No, we don't have Taliban in Pakistan.
Ohhh, THAT Taliban.
Well, we do have some of them, but they blow themselves up.
A creeping disaster is continuing to run its course in northwest Pakistan, in the border regions with Afghanistan. Pakistani president Pervez Musharraf is reaping the rewards for mollifying Islamist factions in his country:
Isolated politically, he is incapable of making the strategic changes necessary to meet the challenges the country faces today. Five years ago, he threw in his lot with the clerics of the MMA [Muttahida Majlis-e-Amal]. He gave them political space by driving secular parties into the wilderness. Some selective rigging saw them come to power in the NWFP [Northwest Frontier Province] and in Balochistan as a coalition partner. In exchange, the clerics used their suddenly expanded presence in the assemblies to allow him to remain army chief. Now, the same religious parties have turned against him.
And like this month's showdown at the Lal Masjid mosque, any attempt to bring the Islamists to any civil order will be messy. Just this week, a Taliban commander, Abdullah Mehsud, was discovered in a pakistani border town 350 km northwest of Quetta.
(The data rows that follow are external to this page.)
Calculated properties

Formula	Symmetry	Case	Method	Remark	Result
orthorhombic MgSO4	Pmn21, No. 31	neutral vacant oxygen site (site 2 of 3), 24-atom cell, from the pure elements	DFT (PBEsol)	-	formation energy 2.77 eV
orthorhombic BiMoO4	Pnc2, No. 30	neutral antisite bismuth on the molybdenum sublattice, 24-atom cell, from the pure elements	DFT-LDA	doubtful: it includes the strain energy of another functional's geometry	formation energy 1.30 eV
rhombohedral ZnNi2Co	R-3m, No. 166	(11-20) slab, 5.0 Å film	HSE06 hybrid DFT	doubtful: the run may have ended in a false, metastable or unconverged electronic or spin state	density of states within about 0.2 eV of the Fermi level 0.221 states/eV per atom; spin polarisation near the Fermi level -10.43 %; largest spin moment on one atom 2.328 μB
tetragonal AuRhFe2	P4/mmm, No. 123	gallium dopant on a gold site, 1 in 8	DFT (PBEsol)	-	density of states within about 0.4 eV of the Fermi level 0.815 states/eV per atom; spin polarisation near the Fermi level -32.11 %; net spin moment of the cell 51.5 μB; largest spin moment on one atom 2.904 μB
orthorhombic Sn5Mg3O8	Cmm2, No. 35	nanosheet, 1 layer	r2SCAN+D3(BJ)	doubtful	ionization potential 5.21 eV
tetragonal GaCuPt2	P4/mmm, No. 123	-	LDA (VWN)	-	density of states within about 0.4 eV of the Fermi level 0.231 states/eV per atom
SrAgO2	P4/mmm	N substituting for O, 1 in 16	HSE06 hybrid DFT	-	density of states within about 0.4 eV of the Fermi level 0.228 states/eV per atom
tetragonal Ti6CN2	P42/mnm, No. 136	oxygen dopant on a nitrogen site, 1 in 8	DFT (PBEsol)	-	substitution energy -1.56 eV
Computed values

Sn4Se5S3 (Cm) (+3% uniaxial strain along [001]) was studied in PBE+D3(BJ), where its hole mass (harmonic mean over directions) equals 0.837 m_e, its energy relative to the unstrained cell equals 1.631 meV/atom and its uniaxial stress, positive in tension equals 0.674 GPa. Within DFT (PBEsol), trigonal molybdenum tungsten aluminum nitride (MoWAl2N4) (#156) is found to have a lattice constant a of 2.977 Å, a lattice constant c of 23.00 Å, a density of 7.333 g/cm³, a mean distance to the nearest neighbour of 1.898 Å, a shortest distance from Al to its first shell of neighbours of 1.839 Å and a longest distance from Al to its first shell of neighbours of 1.888 Å. Within r2SCAN meta-GGA, monoclinic GeSiCSn (#8) (-0.75% (001) biaxial strain) is found to have a lattice constant a of 13.39 Å, a lattice constant b of 3.100 Å, a lattice constant c of 7.179 Å, a density of 5.298 g/cm³, a mean distance to the nearest neighbour of 2.087 Å and a shortest distance from C to its first shell of neighbours of 1.806 Å. Within WC, IrFeCoSi (F-43m) is found to have a net moment of 1.14 μB per atom.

DFT results

Q: What does EV93 give for N2NiOSr3 (P4/mmm, tetragonal)?
A: The magnetic moment is 0.00 μ_B/atom.

Task: estimate the PBEsol+SOC result for Co6FeHf2 (C2/m, monoclinic).
Answer: DOS within ~0.2 eV of E_F 1.350 states/eV per atom, max. atomic spin moment m_s 1.886 Bohr magnetons and maximum absolute m_orb over all atomic sites 0.073 Bohr magnetons

Task: estimate the PBEsol result for MnCo4Pt (P2/m).
Answer: V/N 11.7 Å^3/atom

Task: estimate the HSE06 result for Hf3TiO8 (R-3m).
Answer: calculated E_g 3.48 eV

Q: What does HSE06 give for NaAgBaCoV2O8 (P3m1)?
A: The calculated E_g is 0.00 eV.

Q: What does PBEsol give for Mn (P63/mmc, hexagonal) (pressurized to 5 GPa)?
A: The V/N is 10.3 Å^3/atom.
When Mn (I-43m) at ambient pressure is measured, the volume is 12.20 Å³/atom (diffraction).

Q: What does r2SCAN+rVV10 give for GeSSb (C2/m, monoclinic)?
A: The DOS within ~0.2 eV of E_F is 0.166 states/eV per atom.

Task: estimate the rVV10 result for C4H4O2 (P-1) (at 4 GPa).
Answer: electron effective mass 2.95 m_e

Task: estimate the LDA result for GeIr2SiZr (I4mm, tetragonal) (in the ZrNi2SiGe lattice).
Answer: DOS within ~0.4 eV of E_F 0.330 states/eV per atom

Q: What does r²SCAN give for F6In2Sn (Fm-3m, cubic)?
A: The directional harmonic mean hole mass ⟨1/m_h*⟩⁻¹ is 2.011 m_e.

Task: estimate the r²SCAN result for chalcopyrite AgTe2Tl (in the AgInTe2 lattice).
Answer: G_H 11.82 GPa, VRH Young's modulus 32.61 GPa, elastic stiffness coefficient c11 54.47 GPa, elastic stiffness coefficient c12 40.53 GPa, elastic stiffness coefficient c13 40.75 GPa and elastic stiffness coefficient c33 52.79 GPa

Task: estimate the r²SCAN result for CaFePtSi2 (I-4m2).
Answer: formation energy from the elements -0.68 eV atom⁻¹

Task: estimate the PBEsol result for O6PbTa2 (P-31m, trigonal).
Answer: Debye temperature from elastic constants 315.4 K

Task: estimate the PBEsol result for InNY3 (Pm-3m, cubic).
Answer: G_H 70.10 GPa, VRH Young's modulus 168.5 GPa, elastic stiffness coefficient c11 193.7 GPa, elastic stiffness coefficient c12 44.56 GPa, elastic stiffness coefficient c44 67.28 GPa and ν_H 0.202

Q: What does optB86b-vdW give for Au2InGa2 (P63/mmc) (+1% uniaxial strain along [0001])?
A: The V/N is 20.5 Å^3/atom.

Q: What does PBEsol give for Al3Cu2 (P-3m1, trigonal) (+1.6% uniaxial deformation along [1-100])?
A: The V/N is 14.6 Å^3/atom.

Calculated properties

According to PET-OMAD-S (machine-learned potential), rhombohedral Ag1 Au1 Sn1 [R3m] has a lowest optical phonon at the zone centre (negative if imaginary) of 66.39 cm⁻¹.

At the EAM (force field) level, trigonal Cu3 Ni1 Pt1 [P3m1] shows a lowest optical phonon at the zone centre (negative if imaginary) of 81.78 cm⁻¹.

At the Stillinger-Weber (force field) level, Cd7HgSe6Te2 [Amm2] shows a lowest optical phonon at the zone centre (negative if imaginary) of 53.14 cm⁻¹.

According to DFT (PBEsol), CSi3O8 [C2/m] has a lowest optical phonon at the zone centre (negative if imaginary) of -417.8 cm⁻¹, a mean electronic relative permittivity of 4.258 and a long-wavelength refractive index (mean over directions) of 2.063.

At the DFT (LDA) level, orthorhombic ordered Ba₀.₅Sr₀.₅Zr₀.₅Ti₀.₅O₃ [Pmm2] shows a lowest optical phonon at the zone centre (negative if imaginary) of 58.99 cm⁻¹, a mean electronic relative permittivity of 5.241 and a long-wavelength refractive index (mean over directions) of 2.289.

At the PET-OMAD-S (machine-learned potential) level, rhombohedral Hf2 Mo1 N4 Ti1 [R3m] shows a lowest optical phonon at the zone centre (negative if imaginary) of 101.4 cm⁻¹.

According to DFT (PBEsol), an ultrathin sheet of Bi1 Sb1 Se3 has a lowest optical phonon at the zone centre (negative if imaginary) of 45.36 cm⁻¹.

At the GFN1-xTB (tight binding) level, 4H-carborundum [P6₃mc] (at 2.5 GPa) shows a lowest optical phonon at the zone centre (negative if imaginary) of 168.6 cm⁻¹.

At the DFT (PBE) level, rhombohedral Sb [R-3m] (-1% biaxial strain in the (0001) plane) shows a lowest optical phonon at the zone centre (negative if imaginary) of 108.1 cm⁻¹.

At the PET-OMat-S (machine-learned potential) level, an ultrathin sheet of ordered Hf₀.₅Ti₀.₅Se₂ shows a lowest optical phonon at the zone centre (negative if imaginary) of -88.58 cm⁻¹.

At the PET-MAD-S 1.6 (machine-learned potential) level, rutile tin(IV) oxide (+2.4% (110) biaxial strain) shows a lowest optical phonon at the zone centre (negative if imaginary) of 133.5 cm⁻¹.

At the DFT (LDA) level, trigonal ordered Ge₀.₇₅Si₀.₂₅ [P3m1] (+1.5% (0001) biaxial strain) shows a lowest optical phonon at the zone centre (negative if imaginary) of 53.12 cm⁻¹.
DFT results

Within vdW-DF-cx, Ni₂AsI (R3m, No. 160) (external pressure of 1.5 GPa) is found to have a DOS within ~0.2 eV of E_F of 1.059 states/eV per atom and a mean carrier speed at the Fermi energy of 2.727 10⁵ m/s.

Within HSE06, BaSrHfS₄ (Cmmm, No. 65) is found to have an E_form of -2.07 eV per atom.

ZrTi3SSe7 (Cm) was studied in r2SCAN+rVV10, where its theoretical density equals 5.000 g cm⁻³, its ⟨d_NN⟩ equals 2.541 Å, its unit cell dimension a equals 25.08 Å, its b-axis length equals 3.596 Å, its c-axis lattice parameter equals 6.225 Å and its conventional unit cell angle β equals 104.2 degrees.

Within r²SCAN, BaAl₂ZrO₆ (R32, No. 155) is found to have a unit cell dimension a of 5.344 Å, a c-axis lattice parameter of 13.14 Å, a theoretical density of 5.804 g cm⁻³ and a ⟨d_NN⟩ of 1.995 Å.

Within PBEsol, Mn₂Rh₃P (P3̄m1, No. 164) is found to have an E_form of -0.25 eV per atom.

RhCu₃Pd₂ (P4/mmm, No. 123) was studied in PBEsol, where its net magnetization equals 0.09 μB/atom.

Within PBEsol, Mn₂CoSi (I4/mmm, No. 139) (remark: doubtful) is found to have a DOS within ~0.2 eV of E_F of 0.578 states/eV per atom, a spin polarisation near the Fermi level of 97.75 %, a maximum site-projected spin moment of 2.647 μB, a magnetocrystalline anisotropy energy (positive for an easy axis) of -0.028 meV per atom, a volumetric magnetocrystalline anisotropy K_mc (positive for easy axis, negative for easy plane) of -0.410 MJ/m³ and an orbital magnetic moment μ_L of the most magnetic species of 0.014 μB.

La3Au2 (I4/mmm) was studied in SevenNet-l3i5 (machine-learned potential) (remark: doubtful: it relaxed to a cell whose proportions differ from the given one's by over 8%), where its E_form equals -0.67 eV per atom.

alpha-NiMoO4 (C2/m) (+2.4% biaxial strain in the (100) plane, other dimensions held) was studied in BLYP, where its net magnetization equals 0.33 μB/atom.

Within PBEsol, NiZnAs (P4/nmm, No. 129) is found to have a DOS within ~0.2 eV of E_F of 0.439 states/eV per atom and an E − E(F4̄3m) of -1.85 meV per atom.

Experiment gives unstrained HfSiO4 (amorphous) a band gap of 6.0 eV. Within LDA, hafnium silicate (Cmmm, No. 65) (biaxial ε_∥ = -1.2%, (010) plane) is found to have a calculated energy gap of 1.66 eV.

Within r2SCAN+D3(BJ), BiSF (P3m1, No. 156) is found to have an E_form of -1.39 eV per atom.

Zr₂CoIn₈ (P4/mmm, No. 123) was studied in rVV10, where its DOS within ~0.4 eV of E_F equals 0.472 states/eV per atom.

Ca₃Nb₂O₈ (R3̄m, No. 166) was studied in SevenNet-0 (machine-learned potential), where its volume per atom equals 15.1 Å³/atom.

Within PET-OMAD-S+D3(BJ) (machine-learned potential), C₃₀H₂₀ (P1̄, No. 2) (external pressure of 1 GPa) is found to have a volume per atom of 8.7 Å³/atom.

La₂CrAlO₆ (P4/mmm, No. 123) was studied in HSE06 (remark: not the ground state), where its maximum site-projected spin moment equals 2.496 μB.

| compound | symmetry | method | theoretical band gap [eV] | lab value |
|---|---|---|---|---|
| rock-salt CdS | Fm-3m | mBJ | 1.7 | CdS (phase not stated): band gap = 2.42 eV (direct, bulk) |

HSE06@PBE run on Sn3S4Se2 in P-3m1, #164 finished: computed band gap = 1.15 eV
r²SCAN+SOC run on BiInS2 in P-6m2, #187, under an applied pressure of 1.5 GPa finished: computed band gap = 0.00 eV
vdW-DF-C09 run on PbCdSSe in R3m, +3% biaxial strain in the (0001) plane finished: computed band gap = 0.89 eV
GW (G0W0@PBE) run on GeSi2O6 in C2, #5 finished: computed band gap = 7.42 eV
PBE0@PBE run on AlGa2P3 in I-4m2, #119, under an applied pressure of 8 GPa finished: computed band gap = 2.77 eV
HSE06@PBE run on AlPO4 in I-4, +2.4% uniaxial strain along [110] finished: computed band gap = 7.48 eV [observed: unstrained AlPO4 (phase not stated): optical gap = 8.1 eV]
vdW-DF2 run on GaAlO3 in Cm finished: computed band gap = 2.47 eV [observed: GaAlO3 (alloy, R-3c): band gap = 6.45 eV (film, XPS energy-loss onset)]
DFT-PBEsol run on bronze-phase titanium dioxide, under an applied pressure of 4 GPa finished: computed band gap = 2.76 eV [observed: TiO2 (TiO2 (B), C2/m): band gap = 3.0 eV (n-type)]
DFT-HSE06 run on sodium ferrite (NaFeO2) in C2/m, #12, (100) plane strained biaxially by +2.4% finished: computed band gap = 2.91 eV
DFT-PBE run on AuCoAs2 in P-3m1 finished: computed band gap = 0.00 eV
DFT-PBE run on ZnCdMg2Se4 in P4/mmm, #123, (110) plane strained biaxially by -1.5% finished: computed band gap = 0.00 eV
rVV10 run on willemite-II silicon nitride in I-43d, #220, under an applied pressure of 15 GPa finished: computed band gap = 4.33 eV [observed: Si3N4 (amorphous) at ambient pressure: band gap = 4.8 eV (photoelectron spectroscopy)]
DFT-PBE run on TaSbO5 in Cmmm, #65, under an applied pressure of 10 GPa finished: computed band gap = 0.87 eV
DFT (LDA) run on Co6WTi in P4/mmm, #123 finished: computed band gap = 0.00 eV
PBE+D3(BJ) run on GePbCSn in P-4m2, #115, (001) plane strained biaxially by -0.8% finished: computed band gap = 0.00 eV
rev-vdW-DF2 run on HfTiN in Cmmm, +2.4% uniaxial strain along [010], other dimensions held finished: computed band gap = 0.00 eV
HSE06@PBE run on orthorhombic ZnGeN2 in Pna21, +4.5% biaxial strain in the (001) plane finished: computed band gap = 2.59 eV [observed: unstrained ZnGeN2 (beta-NaFeO2-type orthorhombic, Pna21): band gap = 3.4 eV (powder, UV-vis diffuse reflectance)]
HSE06@PBE run on HfZrO4 in P-4m2, +1% uniaxial strain along [110] finished: computed band gap = 6.20 eV
DFT-PBE run on Sn3Si5Ge8 in Cm, #8, Cm atomic arrangement with 50% mixed pairs finished: computed band gap = 0.00 eV
DFT (LDA) run on ScBi3Se3Te3, isolated sheet finished: computed band gap = 0.70 eV
DFT-PBEsol run on HgPb3Se4 in Pm, #6 finished: computed band gap = 0.00 eV
GW (G0W0@PBEsol) run on WMoS2Se2 in Cm finished: computed band gap = 1.14 eV [observed: WMoS2Se2 (alloy, P63/mmc): optical gap = 1.74 eV (nanostructure, UV-Vis absorbance)]
DFT-PBE run on tetragonal lead titanate finished: computed band gap = 1.92 eV
SCAN run on RhRu in R-3m, #166 finished: computed band gap = 0.00 eV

Calculated properties

PBEsol predicts that a (10-11) slab of NbMn2AlC2 in P63/mmc has a surface energy of 2.22 J/m².
r2SCAN gives Ti9V2Co2NiC11 in P4/mmm (remark: the magnetic order is undecided) a magnetic moment of 0.17 μB per atom.
HSE06 gives La5P3Te in C2/m a largest atomic moment of 0.09 μB and a magnetisation of 0.04 T.
r2SCAN gives NaFe4Sb12 in Cm a bulk modulus of 49 GPa. When NaFe4Sb12 (filled skutterudite, Im-3) is measured, the bulk modulus is 94 GPa (300 K, high-pressure synchrotron powder XRD).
YAuP2 in I-4m2 by r²SCAN => resistivity times mean free path, ρλ (in the basal plane) 30.06 10⁻¹⁶ Ω m², resistivity times mean free path, ρλ (along c) 36.46 10⁻¹⁶ Ω m²
Ag3BiTe4 in C2/m, monoclinic by LAK => calculated band gap 0.00 eV
In3Ga2As4Sb in R3m, rhombohedral, ε_biax = +2% in the (0001) plane by r²SCAN+D3(BJ)-ATM => volume 27.9 Å³/atom
NaLi2BiBr6 in R-3, rhombohedral, ε_biax = +2.25% in the (0001) plane by PET-MAD-S 1.6+D3(BJ) (machine-learned potential) => volume 28.8 Å³/atom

First-principles data

Compound & Symmetry & Case & Functional & Remark & Result & measured \\
\hline
Tm2O2Se & P-3m1 & - & r²SCAN & - & mass per unit volume 9.14 g/cm³; decomposition energy ΔE$_d$ (compound minus competing phases) -82 meV per atom & - \\
orthorhombic Ca$_2$ZnAs$_2$ & Cmc2$_1$ & (1 3 0)-oriented surface & r²SCAN & on (130), next to As, Ca and Zn & r2SCAN dissociative adsorption energy of N$_2$ (adjacent fragments) 1.18 eV & - \\
orthorhombic HfIr$_2$ & Cmmm & (5 1 1)-oriented surface & r²SCAN & - & surface formation energy 2.80 J m-2 & - \\
orthorhombic Ca$_3$LaMn$_2$O$_8$ & Amm2 & neutral vacancy on the oxygen sublattice (V$_{\mathrm{O}}$), O-rich & r²SCAN & - & E$_{form}$ 4.09 eV & - \\
Th4PdAg & I422 & - & r²SCAN+rVV10 & - & formation enthalpy -0.27 eV atom⁻¹ & - \\
monoclinic Ag$_2$CdSnSeS$_3$ & Cm & - & r²SCAN+rVV10 & - & energy cost of the most favourable interchange of two atoms of different species 0.18 eV & - \\
monoclinic Be$_{15}$CrO$_{16}$ & Cm & (0 0 1)-oriented surface & r²SCAN & - & surface formation energy 1.23 J m-2 & - \\
orthorhombic LiCaN & Pnma & - & r²SCAN+rVV10 & - & formation enthalpy -0.81 eV atom⁻¹ & formation enthalpy -217 kJ/mol (powder, high-temperature oxide melt drop solution calorimetry) \\
monoclinic LaTe$_2$ (lanthanum ditelluride) & C2/m & - & r²SCAN & - & formation enthalpy -1.54 eV atom⁻¹ & - \\
BaCuTe2 & P4/nmm & (111) surface & r²SCAN+rVV10 & - & work function Φ 4.54 eV & - \\
tetragonal CuMn$_2$O$_4$ (copper manganite) & I4$_1$/amd & - & r²SCAN & - & net spin moment 0.00 μB per atom & - \\
pyrochlore gadolinium hafnate & - & (1 1 1)-oriented surface & r²SCAN+rVV10 & may be polar & surface formation energy 1.81 J m-2 & - \\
With G0W0 with the Bethe-Salpeter equation (from r2SCAN), we obtain for gahnite (ZnAl2O4) a calculated optical band gap (G0W0-BSE) of 6.75 eV, a lowest direct excitonic transition energy from G₀W₀ and the Bethe–Salpeter equation of 6.77 eV and a calculated electron–hole binding energy counted in the optical gap E_opt of 0.44 eV.

With G0W0 with the Bethe-Salpeter equation (from r2SCAN), we obtain for Li2GaAl3O4N2 in Pmc2_1 a calculated optical band gap (G0W0-BSE) of 5.28 eV, a lowest direct excitonic transition energy from G₀W₀ and the Bethe–Salpeter equation of 5.28 eV and a calculated electron–hole binding energy counted in the optical gap E_opt of 0.38 eV.

Calculations on Ga4Al2O7 in Cmc2_1 with G0W0 with the Bethe-Salpeter equation (from r2SCAN) yield a calculated optical band gap (G0W0-BSE) of 4.73 eV, a lowest direct excitonic transition energy from G₀W₀ and the Bethe–Salpeter equation of 4.73 eV and a calculated electron–hole binding energy counted in the optical gap E_opt of 0.41 eV.

Calculations on La2TeO6 in P321 with G0W0 with the Bethe-Salpeter equation (from r2SCAN) yield a calculated optical band gap (G0W0-BSE) of 4.99 eV, a lowest direct excitonic transition energy from G₀W₀ and the Bethe–Salpeter equation of 4.99 eV and a calculated electron–hole binding energy counted in the optical gap E_opt of 0.56 eV. Experimentally, La2TeO6 (P212121) has an optical gap of 4.3 eV (roughly, at an unstated temperature, from a diffuse-reflectance Tauc plot, on a powder).

With G0W0 with the Bethe-Salpeter equation (from r2SCAN), we obtain for LaW2AsO9 in C2/c a calculated optical band gap (G0W0-BSE) of 5.09 eV, a lowest direct excitonic transition energy from G₀W₀ and the Bethe–Salpeter equation of 5.12 eV and a calculated electron–hole binding energy counted in the optical gap E_opt of 1.16 eV.

With G0W0 with the Bethe-Salpeter equation (from r2SCAN), we obtain for ThTiO4 in I4_1/a (remark: estimated for the indirect exciton, with the direct one at 5.10 eV) a calculated optical band gap (G0W0-BSE) of 4.96 eV.

Calculations on Se8O15 in C2 with G0W0 with the Bethe-Salpeter equation (from r2SCAN) yield a calculated optical band gap (G0W0-BSE) of 1.76 eV, a lowest direct excitonic transition energy from G₀W₀ and the Bethe–Salpeter equation of 1.77 eV and a calculated electron–hole binding energy counted in the optical gap E_opt of 0.78 eV.

Calculations on Ca4H5(NH)(NH2) in Cm with G0W0 with the Bethe-Salpeter equation (from r2SCAN) (remark: estimated for the indirect exciton, with the direct one at 4.10 eV) yield a calculated optical band gap (G0W0-BSE) of 3.17 eV.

When security forces found him, on a tip from some locals, he blew himself up.
Sure, you could say "well, thant's one less militant", but the bigger question is why do Taliban have such free reign in northwest Pakistan and southern Afghanistan? You can chalk it up to a combination of diverting US forces to Iraq, and political maneuvering from Musharraf. the situation is becoming intolerable.
AS bouquets and brickbats are being flung at the government following the Lal Masjid operation, the tough questions are sure to follow. Even as the corpses of the victims and the villains are being buried, most Pakistanis are already asking how events were allowed to come to such a bloody pass.
One of the hallmarks of military governments is that they all pretend to be very keen on accountability. So who will be the scapegoat for allowing the six-month old stand-off at the mosque complex to drag on? Clearly, the Ghazi brothers used this time to stock up on arms and ammunition, apart from sneaking in dozens of trained militants.
Musharraf is not long for the political scene if he cannot defuse the Islamist timebomb under his arse. His maneuvers to preserve his autocratic rule are coming home to roost, as debated in the pakistani Supreme Court last week:
In the 60 years of our tumultuous and mostly star-crossed history, nothing of greater importance has ever come before the Supreme Court. Other famous cases in the past – Tamizuddin, Dosso, Nusrat Bhutto, etc – helped legitimise one martial law after another. In doing so, the highest court in the land became a party to the twisting and distorting of our history, helping to turn Pakistan into a congenial playground for civil and military dictatorships.
In this case alone has the opportunity arisen to mend that history by putting a rein and bridle on military adventurism. For the central issue in it is not just about the person of Justice Chaudhry and the treatment he received when he defied the wishes of Army House, the source of so much of Pakistan’s many discontents.
It is about something far greater: whether Pakistan’s destiny – and this was put well by Fakhruddin Ebrahim, one of the lawyers defending the Chief Justice – is to be ruled by the power of the gun or the power of the law.
Unfortunately, Musharraf's "power of the gun" has been the only thing keeping Pakistan from completely sliding under the power of the Islamist bomb. The vaunted "power of the law" usually wilts in the face of the Islamist threat, which is why the Taliban has such haven in the northwest, and why the Lal Masjid situation mushroomed into the bloodbath that it did.